South Sudan’s foreign minister, Barnaba Marial Benjamin, said there is a high probability that President Salva Kiir will sign a peace agreement Wednesday to end 20 months of civil war.
But, Benjamin added, his government still has major reservations, including the demand to demilitarize the capital, Juba, as well the granting of greater powers to rebels in the oil-rich Upper Nile region.
He said if Kiir is going to sign any agreement, it would be at the summit of East African leaders, which gets underway Wednesday in Juba. The leaders of Ethiopia, Kenya, Sudan and Uganda are members of IGAD, the regional bloc that has been mediating an end to the war.
“We are having a summit of heads of state of IGAD countries chaired by President Salva [Kiir] and, of course, it has got to do with the issue of the peace process. You can only say that there could be a high probability of signing [the agreement],” said Benjamin.
During the most recent talks in Addis Ababa, rebel leader Riek Machar signed the agreement, but Kiir only initialed part of the text requesting two weeks to consult with his constituencies.

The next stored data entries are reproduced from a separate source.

When Ti2CuZn (No. 123) is calculated with r2SCAN, the mean Bader charge (Ti) is 1.06 e, the mean Bader charge (Cu) is -1.16 e and the mean Bader charge (Zn) is -0.96 e.
We ran r2SCAN on LiClO4 (lithium perchlorate) (No. 62) and found that its mean Bader charge (Li) is 0.93 e, its mean Bader charge (Cl) is 3.44 e and its mean Bader charge (O) is -1.09 e.
When C6H22N2O6P2 (P21/c) is calculated with r2SCAN+rVV10, the mean Bader charge (C) is 0.12 e, the mean Bader charge (H) is 0.16 e, the mean Bader charge (P) is 3.66 e, the mean Bader charge (O) is -1.52 e and the mean Bader charge (N) is -1.18 e.
When Y5NS4 (I4/mmm) is calculated with r2SCAN, the mean Bader charge (Y) is 1.75 e, the mean Bader charge (N) is -2.04 e and the mean Bader charge (S) is -1.67 e.
We ran r2SCAN+rVV10 on Au2SCl2 (No. 2) and found that its mean Bader charge (Au) is 0.47 e, its mean Bader charge (S) is -0.14 e and its mean Bader charge (Cl) is -0.40 e.
When Cs2ZnZrS4 (Fddd) is calculated with r2SCAN+rVV10, the mean Bader charge (Cs) is 0.83 e, the mean Bader charge (Zn) is 0.84 e, the mean Bader charge (Zr) is 2.00 e and the mean Bader charge (S) is -1.13 e.
When RaC2O4·H2O (No. 12) is calculated with r2SCAN, the mean Bader charge (Ra) is 1.74 e, the mean Bader charge (H) is 0.63 e, the mean Bader charge (C) is 1.73 e and the mean Bader charge (O) is -1.29 e.
When Mg4AgSn (No. 15) is calculated with r2SCAN, the mean Bader charge (Mg) is 1.36 e, the mean Bader charge (Ag) is -2.52 e and the mean Bader charge (Sn) is -2.90 e.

Compound, Symmetry, System, Theory, Remark, Result, experimental value
SrIrNiP2, "I-4m2, no. 119", -, GGA-PBEsol, -, Voigt–Reuss–Hill shear modulus 14.87 GPa; E_Hill 42.23 GPa; Poisson's ratio (Hill) 0.420; longitudinal acoustic velocity (polycrystalline average) 3.752 km/s; shear sound speed (polycrystalline) 1.394 km/s; Debye temperature derived from elastic moduli 181.9 K, -
Sc6Ru2Li3Ag, "I4mm, no. 107", -, PET-OMat-S (machine-learned potential), -, "Voigt–Reuss–Hill shear modulus 24.79 GPa; E_Hill 62.86 GPa; ω_max(Γ) of the simulation cell 355.6 1/cm; E_mix (ref. Sc3RuAg2 and Sc3RuLi2, both P4/mmm) -13.99 meV/atom; Poisson's ratio (Hill) 0.268; longitudinal acoustic velocity (polycrystalline average) 4.312 km/s", -
RuBiSe, "P21/c, no. 14", -, PET-OMAD-S (machine-learned potential), -, Voigt–Reuss–Hill shear modulus 65.62 GPa; E_Hill 164.9 GPa; Poisson's ratio (Hill) 0.257; longitudinal acoustic velocity (polycrystalline average) 4.392 km/s; shear sound speed (polycrystalline) 2.512 km/s; Debye temperature derived from elastic moduli 302.6 K, -
CuZnAl4, I41/amd, -, SevenNet-0 (machine-learned potential), -, Voigt–Reuss–Hill shear modulus 23.97 GPa; E_Hill 65.34 GPa; elastic constant C11 99.89 GPa; elastic constant C12 70.60 GPa; elastic constant C13 65.27 GPa; elastic constant C33 112.5 GPa, -
CdHg3SSeTe2, Amm2, -, PET-OMAD-S (machine-learned potential), -, "Voigt–Reuss–Hill shear modulus 10.70 GPa; E_Hill 29.78 GPa; ω_max(Γ) of the simulation cell 226.8 1/cm; E_mix (ref. Hg4SSeTe2 and Cd4SSeTe2, both Amm2) -1.401 meV/atom; Poisson's ratio (Hill) 0.392; longitudinal acoustic velocity (polycrystalline average) 2.865 km/s", -
Ga2Al2PSb3, "P3m1, no. 156", -, PET-MAD-S 1.6 (machine-learned potential), -, Voigt–Reuss–Hill shear modulus 32.98 GPa; E_Hill 83.03 GPa; elastic constant C11 103.6 GPa; elastic constant C12 39.14 GPa; elastic constant C13 26.67 GPa; elastic constant C33 124.0 GPa, -
GdAuF6, "R-3, no. 148", -, GGA-PBEsol, -, Voigt–Reuss–Hill shear modulus 11.16 GPa; E_Hill 21.61 GPa; elastic constant C11 20.08 GPa; elastic constant C12 -9.92 GPa; elastic constant C13 7.43 GPa; elastic constant C33 28.80 GPa, -
Mg2CuGaSe4, I-42m, -, PET-OMAD-S (machine-learned potential), -, Voigt–Reuss–Hill shear modulus 19.58 GPa; E_Hill 52.48 GPa; elastic constant C11 69.89 GPa; elastic constant C12 46.09 GPa; elastic constant C13 46.67 GPa; elastic constant C33 73.52 GPa, -
InGaB2P4, "Amm2, no. 38", -, HISS, -, "Voigt–Reuss–Hill shear modulus 81.64 GPa; E_Hill 199.3 GPa; Poisson's ratio (Hill) 0.221; theoretical Vickers hardness (H_v, empirical model) 12.33 GPa; longitudinal acoustic velocity (polycrystalline average) 7.409 km/s; shear sound speed (polycrystalline) 4.435 km/s", -
half-Heusler LuNiSb, F-43m, at 4 GPa, GGA-PBEsol, -, Voigt–Reuss–Hill shear modulus 74.14 GPa; E_Hill 185.7 GPa; elastic constant C11 241.4 GPa; elastic constant C12 66.75 GPa; elastic constant C44 66.47 GPa, -
Al2AsPSe8, C2, -, SevenNet-0+D3(BJ) (machine-learned potential), -, Voigt–Reuss–Hill shear modulus 8.61 GPa; E_Hill 23.37 GPa; Poisson's ratio (Hill) 0.357; longitudinal acoustic velocity (polycrystalline average) 2.964 km/s; shear sound speed (polycrystalline) 1.398 km/s; Debye temperature derived from elastic moduli 160.5 K, -
BaAgBiS3, "P21/m, no. 11", -, GGA-PBEsol, -, Voigt–Reuss–Hill shear modulus 24.79 GPa; E_Hill 63.40 GPa; Poisson's ratio (Hill) 0.279; longitudinal acoustic velocity (polycrystalline average) 3.671 km/s; shear sound speed (polycrystalline) 2.032 km/s, -
SrFe2O6, "P-31m, no. 162", -, GGA-PBEsol, not the ground state, Voigt–Reuss–Hill shear modulus 47.62 GPa; E_Hill 125.3 GPa; elastic constant C11 217.4 GPa; elastic constant C12 97.67 GPa; elastic constant C13 71.56 GPa; elastic constant C33 140.1 GPa, -
Zr2Cu2GeSiAs2, "P-4m2, no. 115", -, PET-MAD-S 1.6 (machine-learned potential), -, Voigt–Reuss–Hill shear modulus 65.98 GPa; E_Hill 164.4 GPa; elastic constant C11 202.2 GPa; elastic constant C12 72.64 GPa; elastic constant C13 64.86 GPa; elastic constant C33 167.1 GPa, -
Hf2P2TeSe, Imm2, -, PET-OMat-S (machine-learned potential), -, Voigt–Reuss–Hill shear modulus 53.84 GPa; E_Hill 134.3 GPa; Poisson's ratio (Hill) 0.247; longitudinal acoustic velocity (polycrystalline average) 4.330 km/s; shear sound speed (polycrystalline) 2.510 km/s; Debye temperature derived from elastic moduli 304.2 K, -
PbGeO4, "P21/c, no. 14", -, WC, -, Voigt–Reuss–Hill shear modulus 76.21 GPa; E_Hill 199.5 GPa; ω_max(Γ) of the simulation cell 674.1 1/cm; Poisson's ratio (Hill) 0.309; longitudinal acoustic velocity (polycrystalline average) 5.653 km/s; shear sound speed (polycrystalline) 2.974 km/s, -
Ag2S, "Cmcm, no. 63", -, GGA-PBEsol, -, Voigt–Reuss–Hill shear modulus 9.53 GPa; E_Hill 26.08 GPa; Poisson's ratio (Hill) 0.369; longitudinal acoustic velocity (polycrystalline average) 2.542 km/s; shear sound speed (polycrystalline) 1.160 km/s, -
CdAlSbSe, R3m, -, SevenNet-l3i5 (machine-learned potential), -, Voigt–Reuss–Hill shear modulus 15.70 GPa; E_Hill 41.96 GPa; elastic constant C11 65.76 GPa; elastic constant C12 33.44 GPa; elastic constant C13 28.10 GPa; elastic constant C33 73.57 GPa, -
Rb2Mg2PSb, "P4mm, no. 99", -, PET-OMat-S (machine-learned potential), -, Voigt–Reuss–Hill shear modulus 14.69 GPa; E_Hill 35.80 GPa; elastic constant C11 53.54 GPa; elastic constant C12 8.67 GPa; elastic constant C13 11.91 GPa; elastic constant C33 26.86 GPa, -
Sr2Zn2Al, "Immm, no. 71", -, MACE-MPA-0 (machine-learned potential), -, Voigt–Reuss–Hill shear modulus 19.93 GPa; E_Hill 50.09 GPa; Poisson's ratio (Hill) 0.257; longitudinal acoustic velocity (polycrystalline average) 3.853 km/s; shear sound speed (polycrystalline) 2.204 km/s; Debye temperature derived from elastic moduli 243.2 K, -
Cu2GeSiAs4, "I-42m, no. 121", -, PET-MAD-S 1.6 (machine-learned potential), -, Voigt–Reuss–Hill shear modulus 33.27 GPa; E_Hill 87.13 GPa; elastic constant C11 98.60 GPa; elastic constant C12 58.25 GPa; elastic constant C13 63.02 GPa; elastic constant C33 126.3 GPa, -
Rb2AuH, "R-3m, no. 166", -, PET-MAD-S 1.6 (machine-learned potential), -, Voigt–Reuss–Hill shear modulus 7.76 GPa; E_Hill 19.02 GPa; elastic constant C11 19.11 GPa; elastic constant C12 5.52 GPa; elastic constant C13 8.34 GPa; elastic constant C33 22.90 GPa, -
AlPbP, "P3m1, no. 156", -, PET-MAD-S 1.6 (machine-learned potential), -, Voigt–Reuss–Hill shear modulus 15.69 GPa; E_Hill 43.08 GPa; elastic constant C11 99.22 GPa; elastic constant C12 38.71 GPa; elastic constant C13 31.44 GPa; elastic constant C33 105.6 GPa, -
SrCaAsCl, R3m, -, PET-OMat-S (machine-learned potential), -, Voigt–Reuss–Hill shear modulus 13.38 GPa; E_Hill 34.76 GPa; elastic constant C11 58.68 GPa; elastic constant C12 22.67 GPa; elastic constant C13 14.71 GPa; elastic constant C33 43.28 GPa, -
TiPtNiZn, "I-4m2, no. 119", -, SevenNet-0 (machine-learned potential), doubtful: it relaxed to a cell whose proportions differ from the given one's by over 8%, Voigt–Reuss–Hill shear modulus 24.19 GPa; E_Hill 69.10 GPa; elastic constant C11 189.5 GPa; elastic constant C12 141.3 GPa; elastic constant C13 152.9 GPa; elastic constant C33 174.7 GPa, -
Sr4SSe3, P4/mmm, -, PET-OMAD-S (machine-learned potential), -, Voigt–Reuss–Hill shear modulus 28.53 GPa; E_Hill 71.23 GPa; elastic constant C11 83.05 GPa; elastic constant C12 41.60 GPa; elastic constant C13 16.71 GPa; elastic constant C33 108.2 GPa, -
Ni6In2N, "Fm-3m, no. 225", -, HSE, -, Voigt–Reuss–Hill shear modulus 55.83 GPa; E_Hill 150.3 GPa; elastic constant C11 206.3 GPa; elastic constant C12 141.6 GPa; elastic constant C44 80.44 GPa; Poisson's ratio (Hill) 0.346, -
LiRhS2, "P-3m1, no. 164", -, PET-MAD-S 1.6 (machine-learned potential), -, Voigt–Reuss–Hill shear modulus 41.80 GPa; E_Hill 106.6 GPa; elastic constant C11 173.1 GPa; elastic constant C12 64.81 GPa; elastic constant C13 42.06 GPa; elastic constant C33 101.1 GPa, -
m-HfO2, -, external pressure of 4 GPa, r²SCAN, -, Voigt–Reuss–Hill shear modulus 111.0 GPa; E_Hill 280.9 GPa; Poisson's ratio (Hill) 0.265; longitudinal acoustic velocity (polycrystalline average) 5.763 km/s; shear sound speed (polycrystalline) 3.258 km/s, "HfO2 (P21/c) at ambient pressure: shear modulus = 109.2 GPa (powder, sonic resonance at room temperature), Young's modulus = 283.6 GPa (powder, sonic resonance at room temperature); HfO2 (phase not stated) at ambient pressure: Poisson's ratio = 0.25 (bulk value)"
ScGeSb, "P4/nmm, no. 129", -, PET-OMat-S (machine-learned potential), -, Voigt–Reuss–Hill shear modulus 44.16 GPa; E_Hill 109.2 GPa; elastic constant C11 130.1 GPa; elastic constant C12 52.99 GPa; elastic constant C13 29.37 GPa; elastic constant C33 138.3 GPa, -
Ba2CaMgZn2Se6, "C2/m, no. 12", -, PET-OMat-S (machine-learned potential), -, Voigt–Reuss–Hill shear modulus 18.01 GPa; E_Hill 45.36 GPa; ω_max(Γ) of the simulation cell 238.4 1/cm; Poisson's ratio (Hill) 0.259; longitudinal acoustic velocity (polycrystalline average) 3.403 km/s; shear sound speed (polycrystalline) 1.940 km/s, -
Rb3K3Te2F2, "Fmmm, no. 69", -, PET-MAD-S 1.6 (machine-learned potential), -, "Voigt–Reuss–Hill shear modulus 13.35 GPa; E_Hill 33.33 GPa; ω_max(Γ) of the simulation cell 237.1 1/cm; E_mix (ref. Rb3TeF and K3TeF, both Pm-3m) 9.161 meV/atom; Poisson's ratio (Hill) 0.248; longitudinal acoustic velocity (polycrystalline average) 3.346 km/s", -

Benjamin said his government still has reservations about the deal, including the demand to demilitarize the capital, Juba.
“There is no country in the whole world that can remove its national army from the national capital, which is the seat of the sovereignty of that country, because the national government has got the responsibility to protect the citizens of that country,” Benjamin said.
He said, even if South Sudan were to agree to demilitarize Juba, it would it would need money to build new barracks and time to move the soldiers out of Juba.
UN threatens action
The U.N. Security Council is threatening to “act immediately” if Kiir does not sign the deal. The African Union has already called for sanctions and an arms embargo to be imposed if a deal is not signed.
Benjamin admitted the international community, particularly the United States, has been pressuring Kiir to sign the agreement.
“There’s lots of pressure, including pressure from U.S. Secretary of State John Kerry and everybody. But, we are telling them that, ‘Yes, we will be able to sign, but give us time to consult with our constituency,’” Benjamin said.